Bills owner Terry Pegula and the smell that ate Buffalo.
Image: Getty (Shutterstock)

​​The Buffalo Bills want a new stadium, so part of their plan is to sell personal seat licenses.

Fine, no big deal — right? As Bills exec Ron Raccuia told The Buffalo News, “Every new stadium that’s opened since 2009 has utilized PSLs.” The claim is anodyne enough that it doesn’t need to be fact-checked. The point stands that if an NFL team builds a new stadium, they’re going to use it as an excuse to reach into the pockets of their most loyal customers. It’s perverse, but it’s also standard operating procedure.


The problem is the way that this gets framed, and the folks at The Buffalo News got caught hook, line, and sinker by headlining this development:

“Bills to sell personal seat licenses to help pay for ‘private’ portion of new stadium.”


According to The Buffalo News, the Bills look to sell about 50,000 PSLs — in a stadium that will hold approximately 60,000-plus — starting at $1,000 per and going up from there.

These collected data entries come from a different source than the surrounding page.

Calculated properties

* TlCoMnNb in F-43m, no. 216: DFT (PBE) (remark: not the ground state; doubtful: it includes the strain energy of another functional's geometry) heat of formation 0.36 eV atom⁻¹
* HfV2CN2 in P3m1, no. 156: PET-OMAD-S (machine-learned potential) Voigt–Reuss–Hill shear modulus 160.4 GPa, E_Hill 402.6 GPa, elastic modulus C11 471.5 GPa, elastic modulus C12 169.0 GPa, elastic modulus C13 181.6 GPa, elastic modulus C33 459.4 GPa
* RuCo2Si6 in Immm: DFT (PBEsol) longest Ru–neighbour distance in the first coordination sphere 2.434 Å
* SnSiO3 in Amm2, no. 38: DFT-LDA (remark: without LO-TO splitting) maximum zone-center phonon frequency (no LO-TO splitting) 726 cm^-1
* nickel monogermanide (NiGe) in F-43m, no. 216: MACE-MPA-0 (machine-learned potential) structural energy difference relative to the Pnma form 596.3 meV atom⁻¹
* NbTaO5 in Pmc21, no. 26, (010) plane strained biaxially by +1.2%: DFT (PBEsol) static relative permittivity 15.6
* W3Hf2Ti3Si8 in Pmm2, no. 25: PET-OMat-S (machine-learned potential) K0 155 GPa
* ordered RbAuI1.5Cl1.5 in Fmm2, no. 42: DFT (PBE) calculated direct band gap 0.553 eV
* In2Zn3S6 in P3m1, no. 156, (0001) plane strained biaxially by +2.4%: HSE06@PBE calculated energy band gap 1.29 eV [measured: unstrained In2Zn3S6 (P3m1): band gap 2.74 eV (powder, diffuse reflectance)]
* NiMnSr2O6 in P4/mmm, no. 123: revPBE (remark: doubtful) DOS spin polarization near EF 50.65 %
* ordered KCl0.5Br0.5 in R-3m, no. 166: DFT (PBEsol) lattice parameter a 4.503 Å, unit cell dimension c 22.12 Å, ρ 2.482 g/cm^3, mean distance to the closest neighbouring atom 3.162 Å, d_min(Br–first shell) 3.239 Å, longest Br–neighbour distance in the first coordination sphere 3.239 Å
* CuMn3As2 in Pnma, no. 62: DFT (PBE) lattice parameter a 12.62 Å, b-axis lattice constant 3.547 Å, unit cell dimension c 7.352 Å [measured: a = 13.067, b = 3.817, c = 7.319 Å (X-ray diffraction, on the paper's own axes)]
* indium(II) selenide (InSe), isolated sheet, in-plane uniaxial ε = -1.6%, ⊥ shortest lattice translation: HSE06@PBE calculated direct band gap 2.181 eV
* W3NbS7Se in Pm, no. 6, +1.5% [010] uniaxial strain: GFN1-xTB (tight binding) cell volume per atom 17.2 Å^3/atom
* NbTaTiC3 in P3m1, no. 156: vdW-DF density of states N(E) averaged over approximately EF ± 0.2 eV 0.332 states/eV per atom
* Hf3SSe5 in R3, +0.5% biaxial strain in the (0001) plane: HSE06@PBE calculated energy band gap 1.43 eV
* cubic germanium(II) telluride: GW (G0W0@PBE) calculated energy band gap 0.34 eV [measured: GeTe (R3m): optical gap 0.8 eV (crystalline, approximate absorption edge, probably Burstein-shifted above the true gap)]
* PbSnBr4 in P2/m, no. 10: rev-vdW-DF2 lattice parameter a 6.292 Å, b-axis lattice constant 4.367 Å, unit cell dimension c 7.564 Å, ρ 5.157 g/cm^3, mean distance to the closest neighbouring atom 3.023 Å, β angle of the conventional unit cell 90.01 degrees
* Al2In3Mn4O14 in P321, no. 150: PBE+U heat of formation -2.09 eV atom⁻¹
* ordered Ga0.6Al0.4P0.2As0.8 in R3m, no. 160, -2% [0001] uniaxial strain: DFT (PBE) calculated direct band gap 0.828 eV
* ordered Ba0.5Sr0.5CrO3 in Fm-3m, no. 225, (001) plane strained biaxially by +3%: DFT (PBEsol) ρ 6.013 g/cm^3, mean distance to the closest neighbouring atom 2.086 Å, d_min(Ba–first shell) 2.725 Å, longest Ba–neighbour distance in the first coordination sphere 2.797 Å, relative change in the (001) interplanar spacing -2.350 %
* ordered LiTa0.5Nb0.5O3 in R-3, no. 148, (0001) plane strained biaxially by +1.2%: DFT (PBEsol) lattice parameter a 5.224 Å, unit cell dimension c 13.61 Å, ρ 5.946 g/cm^3, mean distance to the closest neighbouring atom 1.992 Å, d_min(Nb–first shell) 1.984 Å, longest Nb–neighbour distance in the first coordination sphere 1.984 Å
* indium monoiodide (InI), isolated sheet: revPBE EA 2.63 eV
* Y2ScInN4 in I4/mmm: DFT (PBE) softest optical mode frequency at q = 0 (negative if unstable) 94.63 cm^-1
* Ti3CaBa2O9 in Amm2, no. 38: rigid-ion Morse (force field) (remark: doubtful) softest optical mode frequency at q = 0 (negative if unstable) 82.23 cm^-1
* GaV6Si in Pm-3, no. 200, +3% (001) biaxial strain, out-of-plane dimension fixed: DFT (PBE) density of states N(E) averaged over approximately EF ± 0.2 eV 1.693 states/eV per atom, largest local magnetic moment (spin contribution) 0.000 Bohr magnetons, avg. in-plane stress (+ = tension) 10.29 GPa
* Mo3TaN2 in C2/m, no. 12: DFT (PBEsol) density of states N(E) averaged over approximately EF ± 0.4 eV 0.511 states/eV per atom
* B-α caesium tin iodide: PBEsol+D3(BJ) (remark: doubtful: differences from other cells or methods may come from unequal k-meshes, smearings or other settings) K0 20 GPa
* ordered CdSe0.5S0.25Te0.25 in Pmm2, no. 25, +1.5% [100] uniaxial strain: DFT (PBE) cell volume per atom 30.4 Å^3/atom
* HfN in F-43m: SevenNet-l3i5 (machine-learned potential) cell volume per atom 14.8 Å^3/atom [measured: HfN (Fm-3m): volume 11.53 Å³/atom (diffraction)]
* Ta2Si3Ge in Amm2: PET-OMAD-S (machine-learned potential) cell volume per atom 14.8 Å^3/atom
* Mg2AsCl in R3m, no. 160, +1.5% [0001] uniaxial strain: PET-OMAD-S+D3(BJ) (machine-learned potential) (remark: doubtful: it relaxed to a cell whose proportions differ from the given one's by over 8%) elastic strain energy 0.445 meV atom⁻¹, uniaxial stress (tension positive) 0.345 GPa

When KYCu$_{2}$O$_{4}$ [P4/mmm] is calculated with r²SCAN+U, the K 3p orbital occupancy per atom is 5.9, the normalized first moment of the occupied K 3p projected density of states about the VBM is -12.61 eV, the Y 4d orbital occupancy per atom is 1.2, the normalized first moment of the occupied Y 4d projected density of states about the VBM is -3.22 eV, the Cu 3d orbital occupancy per atom is 9.2 and the normalized first moment of the occupied Cu 3d projected density of states about the VBM is -4.03 eV.
We ran r²SCAN+U on Ba$_{7}$MnFe$_{6}$F$_{34}$ [C2/m] and found that its F 2p orbital occupancy per atom is 5.8 and its normalized first moment of the occupied F 2p projected density of states about the VBM is -4.12 eV.
When ThHfN2Te [P21/m] is calculated with r²SCAN, the Th 6d orbital occupancy per atom is 1.9, the normalized first moment of the occupied Th 6d projected density of states about the VBM is -3.32 eV, the Th 5f orbital occupancy per atom is 0.6, the normalized first moment of the occupied Th 5f projected density of states about the VBM is -2.19 eV, the Hf 5d orbital occupancy per atom is 2.1 and the normalized first moment of the occupied Hf 5d projected density of states about the VBM is -3.45 eV.
We ran r²SCAN on La2HfVN5 [Cmc21] and found that its La 5d orbital occupancy per atom is 1.4, its normalized first moment of the occupied La 5d projected density of states about the VBM is -2.26 eV, its La 4f orbital occupancy per atom is 0.2, its normalized first moment of the occupied La 4f projected density of states about the VBM is -1.38 eV, its Hf 5d orbital occupancy per atom is 2.1 and its normalized first moment of the occupied Hf 5d projected density of states about the VBM is -2.45 eV.
We ran r²SCAN on Pt$_{9}$Cu$_{2}$Zn [P4/mmm] and found that its Pt 5d orbital occupancy per atom is 9.0, its band center ε_5d − E$_{F}$ of occupied Pt states is -3.44 eV, its Cu 3d orbital occupancy per atom is 9.7, its band center ε_3d − E$_{F}$ of occupied Cu states is -2.37 eV, its Zn 3d orbital occupancy per atom is 10 and its band center ε_3d − E$_{F}$ of occupied Zn states is -7.29 eV.
When AgCuRuF$_{6}$ [P4$_{2}$nm] is calculated with r²SCAN, the Ag 4d orbital occupancy per atom is 9.9, the normalized first moment of the occupied Ag 4d projected density of states about the VBM is -1.82 eV, the Cu 3d orbital occupancy per atom is 9.5, the normalized first moment of the occupied Cu 3d projected density of states about the VBM is -1.33 eV, the Ru 4d orbital occupancy per atom is 5.8 and the normalized first moment of the occupied Ru 4d projected density of states about the VBM is -3.45 eV.
We ran r²SCAN on Ca$_{2}$AgIn$_{8}$ [P4/mmm] and found that its Ag 4d orbital occupancy per atom is 9.7, its band center ε_4d − E$_{F}$ of occupied Ag states is -5.70 eV, its In 5s orbital occupancy per atom is 1.3, its band center ε_5s − E$_{F}$ of occupied In states is -5.24 eV, its In 5p orbital occupancy per atom is 2.1 and its band center ε_5p − E$_{F}$ of occupied In states is -2.91 eV.
We ran r²SCAN+rVV10 on K$_{3}$La$_{3}$HfS$_{8}$ [R-3m] and found that its S 3p orbital occupancy per atom is 4.9 and its normalized first moment of the occupied S 3p projected density of states about the VBM is -1.25 eV.
When La$_{2}$Ni$_{5}$Pt$_{5}$ [Pmmm] is calculated with r²SCAN, the Pt 5d orbital occupancy per atom is 9.0 and the band center ε_5d − E$_{F}$ of occupied Pt states is -3.65 eV.
We ran r²SCAN on ErPtGa [Pnma] and found that its Ga 4p orbital occupancy per atom is 2.3 and its band center ε_4p − E$_{F}$ of occupied Ga states is -3.06 eV.
We ran r²SCAN on ScNi$_{12}$ [I4/mmm] and found that its Sc 3d orbital occupancy per atom is 1.8, its band center ε_3d − E$_{F}$ of occupied Sc states is -2.71 eV, its Ni 3d orbital occupancy per atom is 8.8 and its band center ε_3d − E$_{F}$ of occupied Ni states is -2.30 eV.
We ran r²SCAN on CsKHgF$_{6}$ [P3m1] and found that its Cs 5p orbital occupancy per atom is 5.9, its normalized first moment of the occupied Cs 5p projected density of states about the VBM is -4.24 eV, its K 3p orbital occupancy per atom is 6.0, its normalized first moment of the occupied K 3p projected density of states about the VBM is -10.28 eV, its Hg 5d orbital occupancy per atom is 9.3 and its normalized first moment of the occupied Hg 5d projected density of states about the VBM is -5.52 eV.
When CuSiF$_{6}$·4H$_{2}$O [P2$_{1}$/c] is calculated with r²SCAN+U+rVV10, the O 2p orbital occupancy per atom is 5.0, the normalized first moment of the occupied O 2p projected density of states about the VBM is -3.97 eV, the F 2p orbital occupancy per atom is 5.7 and the normalized first moment of the occupied F 2p projected density of states about the VBM is -2.91 eV.
When La$_{2}$YScS$_{4}$ [P2/m] is calculated with r²SCAN, the La 5d orbital occupancy per atom is 2.2, the La 4f orbital occupancy per atom is 0.2, the band center ε_4f − E$_{F}$ of occupied La states is -2.44 eV, the Y 4d orbital occupancy per atom is 2.1, the Sc 3d orbital occupancy per atom is 1.8 and the band center ε_3d − E$_{F}$ of occupied Sc states is -3.38 eV.
When YIr$_{4}$Sn$_{6}$ [I-42m] is calculated with r²SCAN, the Sn 5p orbital occupancy per atom is 2.6 and the band center ε_5p − E$_{F}$ of occupied Sn states is -4.13 eV.
When Cs$_{2}$SrUSe$_{4}$ [P2/m] is calculated with r²SCAN+rVV10, the Cs 5p orbital occupancy per atom is 6.0, the normalized first moment of the occupied Cs 5p projected density of states about the VBM is -9.09 eV, the U 6d orbital occupancy per atom is 2.3, the U 5f orbital occupancy per atom is 2.9, the normalized first moment of the occupied U 5f projected density of states about the VBM is -0.84 eV and the Se 4p orbital occupancy per atom is 4.9.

You can see where this falls apart. You can even see it by reading Jason Wolf’s article, which quotes economist Andrew Zimbalist, who explains, “Basically, PSL money is treated as the owners’ contribution (toward stadium financing), so that if a stadium costs $1 billion and the owner sells $300 million worth of PSLs, and does nothing else, then they would say 30 percent of the stadium is being financed by the owner. But of course the PSLs are being bought by the fans.”

So, the fans pay for the PSLs, and the fans pay the taxes that go into the “public” portion of the stadium spending. Which means that there’s even less being paid by owner Terry Pegula, who at last Google search was worth $5.7 billion. Again, even if that’s not an exact figure, no big deal, the point is he could pay for an entire new Bills stadium himself.

But since Pegula doesn’t have to pay for a whole new Bllls stadium himself, he’s absolutely not going to. And so long as it’s framed that sports owners are somehow behaving reasonably by demanding public financing for their construction projects, then passing off their “share” of the cost to the public as well, it’s never going to change.